There is something about abstract painting that is calling to me at the moment. I can feel the excitement building as I look at paintings online and begin collecting ideas and little hints from artists on Instagram. I cannot wait to get started, even though I am also discovering that abstract painting is far harder than it looks.

One of the questions I keep returning to is this: what are you actually painting when you paint abstractly? Where do you begin if you are not painting a landscape, flowers or objects?

The more I think about it, the more I realise that the abstracts which move me most are not the ones that explain everything clearly. They are the ones full of colour, texture, atmosphere and mystery. I love hints rather than certainty. I love paintings that leave space to feel something rather than simply recognise something. Often it is an abstract painting that gives me the deepest sense of excitement and inspiration because I am responding to the energy of the marks, the relationships between colours and the physical texture of paint itself.

Recently I looked back through some of my older paintings and found one I absolutely loved. Immediately I realised why. It had the colours that feel natural to me. It felt alive in the way I want my paintings to feel alive.

I had also tried an abstract process inspired by Jenny Nelson. The process itself was enjoyable and freeing, but afterwards I realised I did not really connect with the colours I had used. That small discovery felt important because colour matters deeply to me. It is one of the main ways I express emotion, energy and spirituality in my work.

I am also beginning to notice that my love of intense, saturated colour can sometimes distract me from tone. I become so excited by clean colour that I forget the quieter, softer or more neutral colours that help create balance and depth. Yet whenever I accidentally mix one of those interesting muddy neutrals, I often find myself drawn to it. Those unexpected colours have a richness and subtlety that bright colours alone cannot create.
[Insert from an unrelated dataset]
Calculations on the reaction aniline → NHPh* + H* (by N-H scission) on disordered RuO2 layer on Ru(0001), with 3.8 OH per nm² (a model of ruthenium's native oxide) (1.57 nm² cell) with optB88-vdW//r2SCAN+rVV10 (remark: r2SCAN+rVV10 missed its lab check on barriers; its electronic state is in doubt; one patch of a glass that a learned potential made) yield an activation barrier (from the adsorbed state) of 1.22 eV and a transition-state energy (relative to the separated reactants) of -0.56 eV. Calculations on the isolated neutral Zr–Cd diatomic system (lowest-lying state found, central collision (b = 0), energy in the centre-of-mass frame) with scalar-relativistic ωB97M-V (remark: not checked against measurements) yield a distance of closest approach (at 1000 eV) of 0.691 Å and a distance of closest approach (at 3000 eV) of 0.4876 Å. Calculations on lanthanum at the copper position in dicopper oxide in #224 with DD-RSH-CAM (remark: this charge state isn't settled) yield a distance from the La atom to its nearest neighbour, O (charge +2) of 2.26 Å, a displacement of the La atom from the lattice site (charge +2) of 0.99 Å, a distance from the La atom to its nearest neighbour, O (charge +1) of 2.26 Å and a displacement of the La atom from the lattice site (charge +1) of 0.87 Å. With PBEsol ΔSCF on r2SCAN+rVV10 geometries, we obtain for an O atom (bonded to C and Si, and to Al of the surface; O-C 1.45 Å, O-Si 1.74 Å, O-surface Al 2.07 Å) of intact adsorbed Si(OEt)4 on clean NiAl(110) (adsorbed at an areal density of 1.08/nm²) (remark: not checked against measurements; partly dissociated, with a bond stretched by over 18%) a core-level O 1s binding-energy shift (relative to O bonded to C and Si in gaseous Si(OEt)4, after adding the adsorbate-free surface's work function) of -0.24 eV. With PBEsol on r2SCAN+rVV10 geometries, we obtain for Ga-substituted rutile TiO2 (8-f.u. supercell, 2 Ga_Ti, 1 oxygen vacancy) (most energetically favorable configuration examined, (101) film epitaxially constrained to the SnO2 lattice, symmetry P1, ideal rutile parent-cell axes) (remark: not checked against measurements; for one orientation of the dopants) a mean Born effective charge of Ga along a of 3.15 e, a mean Born effective charge of Ga along b of 3.23 e, a mean Born effective charge of Ga along c of 3.98 e, a mean Born effective charge of Ti along a of 5.09 e, a mean Born effective charge of Ti along b of 5.37 e and a mean Born effective charge of Ti along c of 6.37 e. Calculations on the reaction [C4H9O3P]H* + MoO2Cl2 → [C4H9O3P]MoO2Cl* + HCl at a full inhibitor layer of butylphosphonic acid (bound by BuPO3H2 + OH* → PC4H10O3* + H2O; 3.4 per nm²), less one molecule per cell, on amorphous SiO2 film surface with an areal OH density of 4.1/nm² (at a gas pressure of 10 Pa, in a 1.45 nm² simulation cell) with transition-state theory on r2SCAN+rVV10 (remark: not checked against measurements; a chelated product may be lower; one patch of a glass that a learned potential made; the slab has a lower form; with estimated vibrations) yield a log10 of the net rate per site in s⁻¹, ignoring competing reactions (250 °C) of 4.0, a log10 of the net rate per site in s⁻¹, ignoring competing reactions (400 °C) of 3.5 and a log10 of the net rate per site in s⁻¹, ignoring competing reactions (550 °C) of 3.1. Calculations on the reaction SiH3CH3(g) → SiH3* + CH3* (dissociative adsorption) at neighbouring atoms of two dimers in one row (bare Si and bare Si) on 2×1-reconstructed Si(001), otherwise H-terminated (in-plane supercell area 2.36 nm²) with r2SCAN+rVV10 (remark: this method missed its lab check on barriers) yield an activation barrier (from the adsorbed state) of 1.00 eV, a transition-state energy (relative to the separated reactants) of 0.70 eV, a reverse barrier of 3.20 eV and an overall barrier (largest rise from any state to a later one) of 1.00 eV. Calculations on a lithium interstitial defect in B-tantalum(V) oxide with hybrid DFT (HSE06) yield a distance from the Li atom to its nearest neighbour, O (charge +1) of 1.94 Å and a distance from the Li atom to its nearest neighbour, O (charge 0) of 1.93 Å.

So I think my first abstract paintings may simply become an exploration of colour. Not trying to force a finished style or a great masterpiece, but learning what happens when my colours meet texture, layers, scraping, printing and space.

Many abstract artists work with black, white and very limited palettes. I rarely use black, so that in itself gives me something to think about. Perhaps part of this new journey is not abandoning the colours I love, but learning how to let them breathe, deepen and speak more clearly.

For now, I am simply enjoying the sense of possibility.